We all know that planning might be the most important part of a project. Without it, you and your team might end up working in complete blindness. So let’s look at the essence of planning: team goal setting.

While one might think that the work itself is what needs the most attention when starting a project. But the truth is that it’s actually not the most important part of the project at all. If you want to be successful you need to allocate a huge amount of time to planning the project, including team goal setting.

The chance of something going wrong increases if you don’t use enough time on planning the project. In a worst case scenario, you might need to start from scratch.

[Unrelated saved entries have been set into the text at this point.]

Simulation summary

| Formula | Symmetry | Functional | Result |
|---|---|---|---|
| tetragonal calcium lanthanum cobalt phosphide (CaLa₃Co₈P₈) | P4/mmm | r2SCAN | mean atoms-in-molecules (AIM) basin volume for Ca 12.0 Å³; mean atoms-in-molecules (AIM) basin volume for La 20.9 Å³; mean atoms-in-molecules (AIM) basin volume for Co 11.5 Å³; mean atoms-in-molecules (AIM) basin volume for P 17.9 Å³ |
| tetragonal Sc₄Ru₅Sn intermetallic | P4/mmm | r2SCAN | mean atoms-in-molecules (AIM) basin volume for Sc 10.0 Å³; mean atoms-in-molecules (AIM) basin volume for Ru 21.5 Å³; mean atoms-in-molecules (AIM) basin volume for Sn 15.6 Å³ |
| orthorhombic strontium manganese antimonide (Sr₂MnSb₂) | Pnma | r2SCAN+rVV10 | mean atoms-in-molecules (AIM) basin volume for Sr 21.3 Å³; mean atoms-in-molecules (AIM) basin volume for Mn 17.1 Å³; mean atoms-in-molecules (AIM) basin volume for Sb 49.8 Å³ |
| hexagonal Ta₂Mn₃Sn intermetallic | P6₃/mmc | r2SCAN | mean atoms-in-molecules (AIM) basin volume for Ta 17.6 Å³; mean atoms-in-molecules (AIM) basin volume for Mn 13.4 Å³; mean atoms-in-molecules (AIM) basin volume for Sn 19.6 Å³ |
| triclinic C₁₅H₁₆ClCuN₃O₂ | P1̄ | r2SCAN+rVV10 | mean atoms-in-molecules (AIM) basin volume for N 12.2 Å³; mean atoms-in-molecules (AIM) basin volume for H 5.9 Å³; mean atoms-in-molecules (AIM) basin volume for Cu 10.9 Å³; mean atoms-in-molecules (AIM) basin volume for C 10.0 Å³; mean atoms-in-molecules (AIM) basin volume for O 14.9 Å³; mean atoms-in-molecules (AIM) basin volume for Cl 33.4 Å³ |
| triclinic C₁₃H₁₆AgBrN₂ | P1̄ | r2SCAN+rVV10 | mean atoms-in-molecules (AIM) basin volume for Ag 25.2 Å³; mean atoms-in-molecules (AIM) basin volume for C 10.3 Å³; mean atoms-in-molecules (AIM) basin volume for N 11.0 Å³; mean atoms-in-molecules (AIM) basin volume for H 6.7 Å³; mean atoms-in-molecules (AIM) basin volume for Br 37.6 Å³ |
| tetragonal strontium iridium copper arsenide (Sr₂Ir₃CuAs₄) | P4̄m2 | r2SCAN | mean atoms-in-molecules (AIM) basin volume for Sr 17.2 Å³; mean atoms-in-molecules (AIM) basin volume for Ir 22.1 Å³; mean atoms-in-molecules (AIM) basin volume for Cu 14.3 Å³; mean atoms-in-molecules (AIM) basin volume for As 18.6 Å³ |
| Y2AuSn | Amm2 | r2SCAN | mean atoms-in-molecules (AIM) basin volume for Y 17.1 Å³; mean atoms-in-molecules (AIM) basin volume for Au 34.6 Å³; mean atoms-in-molecules (AIM) basin volume for Sn 35.4 Å³ |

DFT results

When orthorhombic C2 N2 S1 (#61) (biaxially strained by +3% in the (100) plane) is calculated with rVV10, the volume is 17.5 Å³ per atom. In experiments on unstrained C2 N2 S1 (Pbca), the volume is 18.88 Å³/atom (diffraction).
We ran OFR2 on MoIrCo6 (P4/mmm) and found that its formation energy is 0.06 eV per atom.
We ran MACE-MPA-0 (machine-learned potential) on hexagonal C2 Mo1 Nb1 (#187) and found that its elastic constant C44 is 75.68 GPa, its Poisson's ratio (Hill average) is 0.361, its longitudinal speed of sound in a polycrystal is 8.039 km/s, its transverse speed of sound in a polycrystal is 3.748 km/s and its elastic Debye temperature is 565.3 K.
When hexagonal Cu3 Ta1 (#187) is calculated with HSE06 hybrid DFT, the volume is 14.0 Å³ per atom.
When ZnSn3O4 (I4mm) is calculated with r²SCAN+D3(BJ), the mean electron effective mass is 0.33 electron masses.
We ran r²SCAN+D3(BJ) on monoclinic C8H6Se2 (#14) (at the lattice parameters of C8H6S2) and found that its mean distance to the nearest neighbour is 1.214 Å and its mean distance from the Se site to its 2 nearest neighbours is 1.866 Å.
We ran DFT (PBEsol) on RbNaGeF6 (P312) and found that its static dielectric constant is 5.1.
We ran DFT-LDA on orthorhombic Al5 As6 Ga1 (#25) (at a pressure of 0.5 GPa) and found that its calculated band gap is 1.37 eV.
We ran r2SCAN meta-GGA on CsCrTe2 (R3m) (+0.5% biaxial strain in the (0001) plane) and found that its volume is 33.2 Å³ per atom.
We ran RS-DDH on rhombohedral Cs3 F6 Sb1 (#146) (at the lattice parameters of Rb3SbF6) and found that its calculated smallest direct gap is 7.686 eV.
When tetragonal C1 Ga2 Y4 (#139) is calculated with r2SCAN meta-GGA, the formation energy is -0.59 eV per atom.
When tetragonal Ir1 La2 O5 (#87) (biaxially strained by -0.8% in the (100) plane) is calculated with MACE-MPA-0 (machine-learned potential), the volume is 15.1 Å³ per atom.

Okay, so let’s have a look at some rules for team goal setting.

SMART Goals

SMART Goals are everything when you think of goal setting. You’ve probably heard of it before, but it’s not always that easy to follow the guidance it gives. To refresh your memory, let’s go through them and look at a couple of examples.

Specific

Why specific? There’s plenty of reasons why. First off, it’s hard for those who haven’t defined the goals to follow them if they aren’t specific. It’s all about giving the right direction for you and your team.

Second, you usually use more than just one day to finish a goal. If you work on reaching for multiple goals at the same time, it can be hard to go back to work on a goal that’s unclear and hard to understand. This can become a huge pain for you even when you’re the one in charge of the team goal setting.

Measurable

It should be possible for you to know if and when you’ve reached your goal. If it’s impossible to measure the performance of your team, it’s not really anything to reach for.

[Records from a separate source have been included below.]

CdAgCl3 (P-31m, trigonal), with the lattice vectors of MgAgCl3
functional: r2SCAN
computed minimum direct band gap: 2.944 eV

InGa2Al3Sb6 (P3m1, trigonal), pressurized to 3 GPa
functional: r2SCAN
computed minimum direct band gap: 0.575 eV

Cd3SSeTe (Imm2, orthorhombic)
functional: PBEsol+U
computed minimum direct band gap: 0.368 eV

Hg4ZnS5 (I-4m2, tetragonal), +1% strain applied along the [100] axis
functional: HSE06
computed minimum direct band gap: 0.748 eV
energy relative to the unstrained structure: 0.431 meV atom⁻¹
σ_uniaxial (tensile > 0): 0.563 GPa

Hf2PtSe3Te3 (Cm, monoclinic), -2% strain applied along the [010] axis
functional: LDA
remark: doubtful: the gap is so narrow that the bands may be crossed or inverted
computed minimum direct band gap: 0.188 eV

gallium(II) selenide (GaSe) (Pnnm, orthorhombic)
functional: GW (G0W0@r2SCAN)
computed minimum direct band gap: 2.547 eV
observed: GaSe (phase not stated): smallest direct gap = 2.13 eV (single crystal, 10 K, direct, at zone centre, n=1 exciton energy plus binding energy, excitonic reflection spectrum)

K2TeBr4I2 (I4/m, tetragonal), ε_biax = +1.5% in the (001) plane
functional: mTASK
computed minimum direct band gap: 2.910 eV

caesium lead iodide (CsPbI3) (Cmcm, orthorhombic)
functional: PBEsol
computed minimum direct band gap: 2.284 eV

ZnSiN2 (P3m1), at 6 GPa
functional: r2SCAN0
computed minimum direct band gap: 3.241 eV

InGaS3 (P6_3/mmc, hexagonal)
functional: HSE06
computed minimum direct band gap: 0.873 eV
observed: InGaS3 (P61): band gap = 2.73 eV (imaging spectroscopic ellipsometry)

In3GaN4 (P-43m, cubic)
functional: HSE06
computed minimum direct band gap: 0.968 eV

Ba4Ge2SeS7 (P1, triclinic), with the lattice vectors of Ba4Si2SeS7
functional: HSE06
computed minimum direct band gap: 3.202 eV

LuAuOS (Cmme, orthorhombic)
functional: HSE06
computed minimum direct band gap: 0.950 eV

Ga3AlPAs3 (R3m, rhombohedral), pressurized to 6 GPa
functional: v2-sregTM
computed minimum direct band gap: 1.588 eV

Na2MgZrS4 (P2/m), on the lattice of Na2MgZrSe4
functional: DSH
computed minimum direct band gap: 2.972 eV

K4SeTe (P4/mmm, tetragonal)
functional: HSE06
computed minimum direct band gap: 2.864 eV

Cs2SCl4IBr (I4mm)
functional: DD-r2SCANH
computed minimum direct band gap: 3.570 eV

hafnium(IV) chloride (HfCl4) (I-42m, tetragonal), with the lattice vectors of TiCl4
functional: PBEsol0
computed minimum direct band gap: 7.156 eV

aluminium antimonate (AlSbO4) (P2/c, monoclinic)
functional: HSE06
computed minimum direct band gap: 4.321 eV

ScBiSb2Te6 (R3m)
functional: rVV10
computed minimum direct band gap: 0.382 eV

Ga6AlSb7 (I-4m2, tetragonal)
functional: LDA
remark: doubtful: the gap is so narrow that the bands may be crossed or inverted
computed minimum direct band gap: 0.033 eV

K2Ba2BiSb (P-4m2, tetragonal), biaxially strained by -2.25% in the (100) plane, cell otherwise fixed
functional: DSH
computed minimum direct band gap: 1.958 eV

zinc-blende cadmium(II) sulfide (F-43m, cubic), ε_biax = +1% in the (111) plane
functional: HSE06
computed minimum direct band gap: 1.984 eV
observed: unstrained CdS (cubic, F-43m): band gap = 2.41 eV

B2Cl3I3 (P-6, hexagonal), pressurized to 1.5 GPa
functional: r2SCAN+D3(BJ)
computed minimum direct band gap: 2.904 eV

GaAl2BN4 (I-4, tetragonal), pressurized to 4 GPa
functional: MS1
computed minimum direct band gap: 3.637 eV

KLa2NbO6 (C2/m), +1% biaxial strain in the (001) plane
functional: HSE06
computed minimum direct band gap: 5.327 eV
energy relative to the unstrained structure: 1.890 meV atom⁻¹
average in-plane stress (tensile positive): 1.890 GPa

Ba2CaS3 (Immm, orthorhombic)
functional: v2-sregTM
computed minimum direct band gap: 2.378 eV

strontium hexafluorozirconate (SrZrF6) (Cmme, orthorhombic), with the lattice vectors of BaZrF6
functional: HSE06
computed minimum direct band gap: 8.501 eV

dipotassium sulfide (K2S) (Pnma, orthorhombic)
functional: HSE06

A goal as simple as “Explore software features” isn’t a good measurable goal. While it might fulfill a couple of other SMART goal criterias, it’s definitely not measurable. How will you know when you’ve achieved it?

A really good effect of a measurable goal is that it can give you the feeling of achievement. It’s easy to know when the goal is reached.

Attainable

This might be the most important point for setting a SMART goal. Goals are supposed to work as a motivational factor for working harder. It’s something you need to reach for. While it’s important to set goals to help your team go the extra mile, it still has to be achievable. If it’s almost impossible to reach the goal because it expects so much of you and your team, people will give up early.

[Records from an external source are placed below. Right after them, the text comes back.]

Computed values

Compound; Space group; Theory; max. atomic moment [μ_B]; net magnetization [T]; Energy of the lowest non-ferromagnetic order relative to the ferromagnetic state [meV per magnetic atom]
Cu2O(OH)F; Cc, #9; r2SCAN; 0.65; 0.00; -28.1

Simulation summary

LiBiWO6 (Imma)
functional: HSE06@PBE
calculated energy gap: 2.80 eV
{"formula": "ordered Os4Al0.5Ga0.5", "sg": "P4/m, No. 83", "case": "periodic 1/1 multilayer", "xc": "PET-MAD-S 1.6 (machine-learned potential)", "G_Hill [GPa]": 159.3, "Young's modulus (Voigt–Reuss–Hill average) [GPa]": 409.9, "Poisson's ratio (Voigt–Reuss–Hill average)": 0.287, "polycrystalline longitudinal sound velocity [km/s]": 5.274, "shear sound speed (polycrystalline) [km/s]": 2.883, "θ_D from the mean sound velocity [K]": 396.9}
{"formula": "Cu6InSn", "sg": "P4/nmm, No. 129", "case": "periodic 2/2 multilayer", "xc": "LDA", "average DOS within approximately ±0.4 eV of the Fermi level [states/eV per atom]": 0.260}
{"formula": "Mg2TiNb2In", "sg": "Amm2, No. 38", "case": "periodic 1/1 multilayer", "xc": "PET-OMat-S (machine-learned potential)", "formation energy per atom [eV per atom]": 0.19}
{"formula": "delafossite AgAlO2", "sg": "R-3m, No. 166", "xc": "r2SCAN", "formation energy per atom [eV per atom]": -2.23}
{"formula": "V3Al", "sg": "Pm-3n, No. 223", "xc": "r2SCAN", "average DOS within approximately ±0.4 eV of the Fermi level [states/eV per atom]": 1.424}
{"formula": "Ag2CuNiIn4", "sg": "P-6m2", "case": "2 + 2 superlattice", "xc": "SOGGA", "average volume per atom [Å³ per atom]": 17.9}
{"formula": "ordered Hf0.5Zr0.5B2", "sg": "P6/mmm, No. 191", "case": "periodic 1/1 multilayer", "xc": "LDA", "elastic tensor component C33 [GPa]": 499.6, "elastic tensor component C44 [GPa]": 284.6, "Poisson's ratio (Voigt–Reuss–Hill average)": 0.136, "polycrystalline longitudinal sound velocity [km/s]": 8.340, "shear sound speed (polycrystalline) [km/s]": 5.414, "θ_D from the mean sound velocity [K]": 828.8}
{"formula": "MnCuCo4Sn2", "sg": "P4/mmm, No. 123", "case": "periodic 2/2 multilayer", "xc": "BLYP", "magnetization M [μB/atom]": 0.68}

So to sum up, a goal needs to be both challenging and achievable at the same time.

Relevant

This is too essential to look too much into. Why wouldn’t a goal be relevant? If you’re a marketer it wouldn’t make much sense to set a goal that are related to the production results. You need to find goals that are connected to what you do and where you want to go.

Time bound

Setting goals without a time limit just doesn’t make sense. You need to have a specific time you want to reach your goal at. That way you have a specific time you can reach for. If you follow all the other points under SMART goals, it also gives you info on what you need to get done before the deadline.

So that was all the aspects of SMART goals! Now let’s take a look at a couple of goals that can be classified as “SMART”:

  • Growing a business: “I will acquire three new clients for my consulting business within the next three months”
  • Starting up a business: “I want to set up an online store selling books by the end of the year”
  • Increasing school grades: “I want to raise my grade from 3.0 GPA to 3.5 GPA by the end of the year”

Motivating goals

Under SMART goals, we mentioned briefly the importance of motivation and how SMART goals can have a positive effect on you and your team’s motivation. Sadly it’s not always that simple. Some might need additional incentives other than the feeling you get from reaching an achievement.

That’s why it might be wise to combine the actual goals with some other kind of incentive. This could be additional holiday weeks, bonus salaries or, in some cases, the promise of a lucrative promotion.

Another great incentive that can make goals more motivating to your employees is stock options. This means that the company as a whole will work towards the same main goal, which is increased profit.

Use a task or project management tool

When working on team goal setting, writing them down somewhere is so critical. That’s why it’s a good idea to adopt a task or project management tool. With these tools you can create task lists that can help you reach your goals, making it easier to measure your performance.

If you want to take it a step up from just task management, project management tools are a good options for large projects. So if a goal is to to create a SaaS tool with your team within a specific time table, project management tools might be the better choice.

There’s plenty of good tools out there that can help you manage tasks or larger projects. Monday.com is a good one for project management, while Correlate can help you manage tasks and connect related files and documents to them.

Set intermediate objectives

When you work towards bigger goals, it might be hard to know exactly what direction is the best. There might be many options for you, but there’s usually just one what gives you the best result at the fastest pace. To make sure that you follow the correct path, it’s wise to set some intermediate goals for you and your teams.

These milestones should of course also follow the guidelines of SMART goals and may need some additional motivational incentives connected to them. This could just be as simple as a social gathering, like a nice team building event on the company bill. Or maybe a couple of beers for the entire team?